Sunday, July 5, 2009

A System That Works

I sat down to dinner with a fellow bilingual teacher last night and we started to share some of the successes that we have had with classroom management over the past year. As we talked I realized that I was nervous about being a part of a school that doesn't have a school wide behavior managment program (though they are starting something this year and I'm excited to be a part of that.) It is one of the things that I think worked wonders in my former school (coupled with No Excuses University which I personally think everyone should get on board with.) As we talked I began to try to rework my personal classroom system because I am always trying to get better/more efficient. Born from my coworker whose room I have shared for the past two years, my system involves individual sticker charts (grids of about 25 squares) that students must fill before they can visit the prize box. Stickers are given every morning at the beginning of the day for homework and then sporatically throughout the day for awesome deeds and participation. While students are getting ready for lunch I open the prize box for less than five minutes for students whose charts are full. This system works way better than anything I've done before and so, with everything else that is changing this year i've decided that it is the one thing that will remain constant. Just let me tell you why...
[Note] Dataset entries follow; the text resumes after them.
Surrogate-model predictions for real and hypothetical materials (not calculations):

Pt(110)/1L-Bi2Te3 contact
functional: ML-r2SCAN+rVV10 with HSE06 band edges
remark: this method failed a lab check
electron barrier: -0.4 eV

TaS2/1L-PdSe2 contact
functional: ML-r2SCAN+rVV10 with HSE06 band edges
remark: this method failed a lab check
electron barrier: 1.8 eV

Ru(0001)/1L-HfSe2 contact
functional: ML-r2SCAN+rVV10 with HSE06 band edges
remark: this method failed a lab check
electron barrier: 0.3 eV

Ir(111)/1L-ZrSe2 contact
functional: ML-r2SCAN+rVV10 with HSE06 band edges
remark: this method failed a lab check
electron barrier: 0.5 eV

| Crystal | Symmetry | Case | Method | CO adsorption energy (HSE06+D4) [eV] |
|---|---|---|---|---|
| cubic Zn3SiGe4P4 | Im-3m, no. 229 | (211)-oriented surface | an ML model of the study of adsorption in HSE06+D4 (starting from r2SCAN+rVV10's structures) | -0.68 |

Properties predicted by machine learning for real and hypothetical materials (not simulated directly).

potassium zirconium oxide (K2Zr6O13) [No. 12], (100) face, from the bulk band edges by ML-r²SCAN → ionization potential 5.48 eV
Cs2AgVTeS3 [No. 9], (101) face by ML-r²SCAN → ionization potential 4.34 eV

Estimates, from a fitted model

ML-estimated Debye temperature θ_D [kelvins]
SnBiP is 169
MoRh2As12 is 362
Ba2Zn2Sb2O is 220
Cs7Al3O8 is 217
Bi0.78Sb0.22 is 129
IrZr6As4 is 325
GdPdGa2 is 271
Sr2ZrCo4Si5 is 414
NiIr3B2 is 315
Sr2CuTe0.78W0.22O6 is 396
Cu5Sn2Al is 294
Mo5Si1.46P1.54 is 397
BaPSn is 219
AlBAs2K5NO9 is 339
Tl2Ir3O9 is 317
LuPdGe is 263
BaFe2Te2HO9 is 322
Ba2GdIrO6 is 370
MgCo3N is 461
LaCrPb3 is 134
Co2SnPd is 315
TiFeCu4 is 371
La2Ni3Ge5 is 334
NdNbS is 276
CeNiB3O7 is 663
K0.8YbNa0.2Bi is 143
orthorhombic SrDyAgS3 (Cmcm) is 263
La2Fe5Ni4 is 274
Ti0.96VCd0.04 is 289
BaSn2.9In0.1 is 188
Ba3ZnCuPF7 is 290
In0.96Hg0.04 is 121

# Neural-network predictions for real and hypothetical materials

Hafnium at the manganese position (Hf_Mn) in orthorhombic K₂MnO₂ (Pbcn) was studied in ML-r2SCAN with HSE06 band edges (remark: further charges may be stable), where its donor level (+1/0) above Ev equals 2.8 eV. Within ML-HSE06, a native sulfur interstitial (Sᵢ) in rhombohedral RbS₂Y (R3̄m) (remark: further charges may be stable) is found to have a donor level (+1/0) above Ev of 0.5 eV.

Compound, Symmetry, System, Functional, Result
Na2Si2O5, "P21, No. 4", at T = 300 K, ML-DFT-r2SCAN, κ_lat without phonon-isotope scattering 3.1 W m⁻¹ K⁻¹
Na2BiIO6, "P21/c, No. 14", temperature: 300, ML-DFT-r2SCAN, "κ_L (avg., isotopically pure, 300 K, r2SCAN-BTE) 1.9 W m⁻¹ K⁻¹"
CaO2, "Pa-3, No. 205", -, ML-DFT-r2SCAN, "κ_L (avg., isotopically pure, 300 K, r2SCAN-BTE) 11 W m⁻¹ K⁻¹"
B2SeS2, "I-42d, No. 122", at T = 300 K, ML-r2SCAN+rVV10, κ_lat without phonon-isotope scattering 38 W m⁻¹ K⁻¹
Li2Hf3SeN4, "P-4m2, No. 115", at T = 300 K, ML-DFT-r2SCAN, κ_lat without phonon-isotope scattering 12 W m⁻¹ K⁻¹
Sr3VAsS4O4, "R3, No. 146", -, ML-r2SCAN+rVV10, "κ_L (avg., isotopically pure, 300 K, r2SCAN-BTE) 0.8 W m⁻¹ K⁻¹"
Ba2SrLa4Dy2Zn3Se15, "Cmc21, No. 36", -, ML-DFT-r2SCAN, "κ_L (avg., isotopically pure, 300 K, r2SCAN-BTE) 1.0 W m⁻¹ K⁻¹"
CuGa2Se3I, "P1, No. 1", temperature: 300, ML-DFT-r2SCAN, "κ_L (avg., isotopically pure, 300 K, r2SCAN-BTE) 3 W m⁻¹ K⁻¹"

strontium yttrium silver sulfide SrYAgS<sub>3</sub> (Pnma) by ML-r²SCAN+rVV10 => inverse volume compressibility 57 GPa
intermetallic Zr<sub>2</sub>Cu<sub>2</sub>Zn<sub>3</sub> (C2/m) by ML-r²SCAN => inverse volume compressibility 124 GPa
nickel rhodium germanide Ni<sub>2</sub>Rh<sub>2</sub>Ge<sub>3</sub> (C2/m) by ML-r²SCAN => inverse volume compressibility 174 GPa
MnV<sub>4</sub>Co<sub>3</sub>Re<sub>4</sub>Ge<sub>4</sub> (F-43m) by ML-r²SCAN => inverse volume compressibility 240 GPa
SrScZn2Ga (Imm2) by ML-r²SCAN => inverse volume compressibility 53 GPa
La<sub>8</sub>AsBi<sub>3</sub>Te<sub>4</sub> (R-3m) by ML-r²SCAN+rVV10 => inverse volume compressibility 58 GPa
gallium iron aluminum oxide Ga<sub>2</sub>Fe<sub>2</sub>Al<sub>2</sub>O<sub>9</sub> (Pbam) by ML-r²SCAN+U => inverse volume compressibility 192 GPa
intermetallic BaNiPdGa<sub>2</sub> (I-4m2) by ML-r²SCAN => inverse volume compressibility 55 GPa
BaIrCuGa5 (Imm2) by ML-r²SCAN => inverse volume compressibility 69 GPa
lanthanum copper rhodium germanide La<sub>2</sub>Cu<sub>4</sub>RhGe<sub>3</sub> (I4cm) by ML-r²SCAN => inverse volume compressibility 107 GPa
molybdenum niobium vanadium oxide MoNbVO<sub>6</sub> (P4<sub>2</sub>nm) by ML-r²SCAN+U => inverse volume compressibility 230 GPa
Ti6RhGa (Pm-3) by ML-r²SCAN => inverse volume compressibility 134 GPa
intermetallic Ir<sub>6</sub>PtGa (Pm-3) by ML-r²SCAN => inverse volume compressibility 318 GPa
intermetallic Sc<sub>5</sub>IrAl<sub>4</sub> (P4/mmm) by ML-r²SCAN => inverse volume compressibility 93 GPa
LaGe2 (P-3m1) by ML-r²SCAN => inverse volume compressibility 66 GPa
MnZn2ReSn (C2/m) by ML-r²SCAN => inverse volume compressibility 116 GPa
ordered Ba<sub>0.5</sub>Ca<sub>0.5</sub>B<sub>6</sub> (P4/mmm) by ML-r²SCAN => inverse volume compressibility 152 GPa
Y4Ni2PdPtO12 (P21/c) by ML-r²SCAN+U => inverse volume compressibility 179 GPa
intermetallic Mg<sub>2</sub>NiZn<sub>2</sub> (C2/c) by ML-r²SCAN => inverse volume compressibility 72 GPa
strontium bismuth oxide SrBiO<sub>3</sub> (Cmcm) by ML-r²SCAN => inverse volume compressibility 109 GPa
GdAlZn<sub>2</sub>Ni<sub>3</sub>Pd<sub>2</sub> (I4/mmm) by ML-r²SCAN => inverse volume compressibility 142 GPa
intermetallic Ni<sub>2</sub>CuPd<sub>5</sub> (I4/mmm) by ML-r²SCAN => inverse volume compressibility 181 GPa
Ca2Co2In3Ru (Cm) by ML-r²SCAN => inverse volume compressibility 58 GPa
MgCo2O4 (Imma) by ML-r²SCAN+rVV10 => inverse volume compressibility 192 GPa
Ca<sub>9</sub>In<sub>3</sub>Ga<sub>18</sub>CuNi<sub>3</sub> (Cmcm) by ML-r²SCAN => inverse volume compressibility 61 GPa
Sc<sub>2</sub>CoCu<sub>2</sub>Ir<sub>3</sub>Rh<sub>2</sub> (C2) by ML-r²SCAN => inverse volume compressibility 202 GPa
ScAs3Se6 (Pmn21) by ML-r²SCAN+rVV10 => inverse volume compressibility 23 GPa
cesium barium plutonium oxide Cs<sub>2</sub>BaPu<sub>2</sub>O<sub>7</sub> (I4/mmm) by ML-r²SCAN+U => inverse volume compressibility 65 GPa
Pr2HfTe5 (Pnma) by ML-r²SCAN => inverse volume compressibility 56 GPa
intermetallic ScCaAuZn (Pmm2) by ML-r²SCAN => inverse volume compressibility 62 GPa
Cd4SeS3 (Pmn21) by ML-r²SCAN => inverse volume compressibility 59 GPa
CuNi<sub>4</sub>Pd<sub>2</sub>Pt<sub>2</sub>N<sub>6</sub> (P-3m1) by ML-r²SCAN => inverse volume compressibility 218 GPa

compound	symmetry	functional	result
cubic Er$_2$Mo$_3$O$_{12}$	Ia-3d	ML-PBE0	static permittivity 7.5
orthorhombic SrIrAl$_4$	Pmma	ML-r²SCAN	bulk modulus 70 GPa
orthorhombic LiWMgAl$_2$Si$_2$	Cmmm	ML-r²SCAN	energy of formation -0.12 eV/atom
FeBiAs	P21/c	ML-r²SCAN	energy of formation 0.09 eV/atom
# Predictions of a model fitted to DFT (not calculations)

We ran ML-DFT-r2SCAN on amorphous SiO2/HfO2 with an oxide layer of 75% Ac and 25% Zr (remark: a learned potential made the glass; this method failed a lab check; the HfO2 is largely crystalline) and found that its threshold-voltage change (ΔVTH) is -0.507 V.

{"formula": "Ag2CdP8", "sg": "P21/c", "xc": "ML-HSE06 with spin-orbit coupling where it matters, averaged at 300 K, over all directions", "mean hole mass in HSE06 [mₑ]": 0.43}
{"formula": "Li4BaTe3", "sg": "R-3m", "xc": "ML-r2SCAN+rVV10", "hole mass [m_e]": 0.74}
{"formula": "TaSiSn2Br3O5", "sg": "P4", "xc": "ML-r2SCAN+rVV10", "hole mass [m_e]": 1.41}
{"formula": "lutetium tantalate", "sg": "P2/c", "xc": "ML-r²SCAN", "hole mass [m_e]": 2.30}
{"formula": "Ti3Pt4Bi4", "sg": "Pba2", "xc": "ML-r²SCAN", "hole mass [m_e]": 0.96}
{"formula": "V2OF8", "sg": "P-1", "xc": "ML-r2SCAN+U", "hole mass [m_e]": 16.2}
{"formula": "Li2Sn3Br8", "sg": "C2/m", "xc": "ML-r2SCAN+rVV10", "hole mass [m_e]": 1.18}
{"formula": "LaYFeVO6", "sg": "P21", "xc": "ML-r2SCAN+U", "hole mass [m_e]": 6.1}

## Zn2(SO3)(SO4) (space group P-1)
ML-r²SCAN results
Poisson ratio: 0.314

1. It is interactive. There is something to be said for interactive teaching and I'm a fan of anything that gets you moving around the room and connecting face to face with students even during whole group instruction.
2. It is not obtrusive. Students leave their charts on the desk and you can come over and reward them without even stopping your lecture.
3. It teaches responsibility. Students are required to keep track if their own charts and must start over again at zero if they lose theirs.
4. It minimizes classroom crime. Students have names at the top of their chart and stickers take some effort to peel off so students are forced into an honest situation.
5. Students recieve immediate reinforcement. Instead of waiting until the end of the day or the end of a lesson, students are reinforced for positive behavior as it occurs.
6. It is a good motivator. If I am having a rough class with students who are slow to volunteer I have only to pick up a sheet of stickers and their eyes and ears and hands perk right up.
7. It is low maintenance. Sometimes I even allow other students to be in charge of stickers if it is going to be cumbersome for me. The prizes are quick to distribute and it is not something that needs time slotted for it even daily (charts take a while to fill).
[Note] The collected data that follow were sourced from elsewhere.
Predictions of a model fitted to DFT for materials that may not exist.

When monolayer SnS on TiTe2 is calculated with ML-r2SCAN+rVV10, the unrelaxed work of separation is 0.33 J/m².
When LaY2Ho2ScO9 [No. 2] (at a temperature of 300 K) is calculated with ML-r2SCAN meta-GGA, the isotopically pure lattice thermal conductivity is 2.76 W/(m K).
When the neutral O vacancy (V_O) in Mg3TiO4 [No. 164] (O-rich) is calculated with ML-r2SCAN+U, the formation energy is 6.58 eV.
When Sr2LaLu3Mn2O12 [No. 81] is calculated with ML-r2SCAN+U and HSE06, the static dielectric constant is 24.0.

# Predictions of a model fitted to DFT for possibly hypothetical materials (not calculations)

InHf$_{2}$(100) (Fd$\bar{3}$m, cubic) | ML-r²SCAN | tensile surface stress τ averaged over in-plane directions 1.62 N/m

This year I noticed that the system turned a little but stale toward the end if the year. One week we put away charts, took out some ziploc bags, wrote their names on them and did the exact same system using flat marbles. The marbles had a monetary value and at the end of the week I pulled some of the prizes from the box and we had an auction. It was really fun and even reinforced the value of money. So what I'm saying is...

8. It is versatile: easy to adapt and make new again.

1 comment:

  1. Hello,

    I'm starting my first year in a school that also lack a school-wide behavioral management system.

    I am wondering, what grades did you use your system with?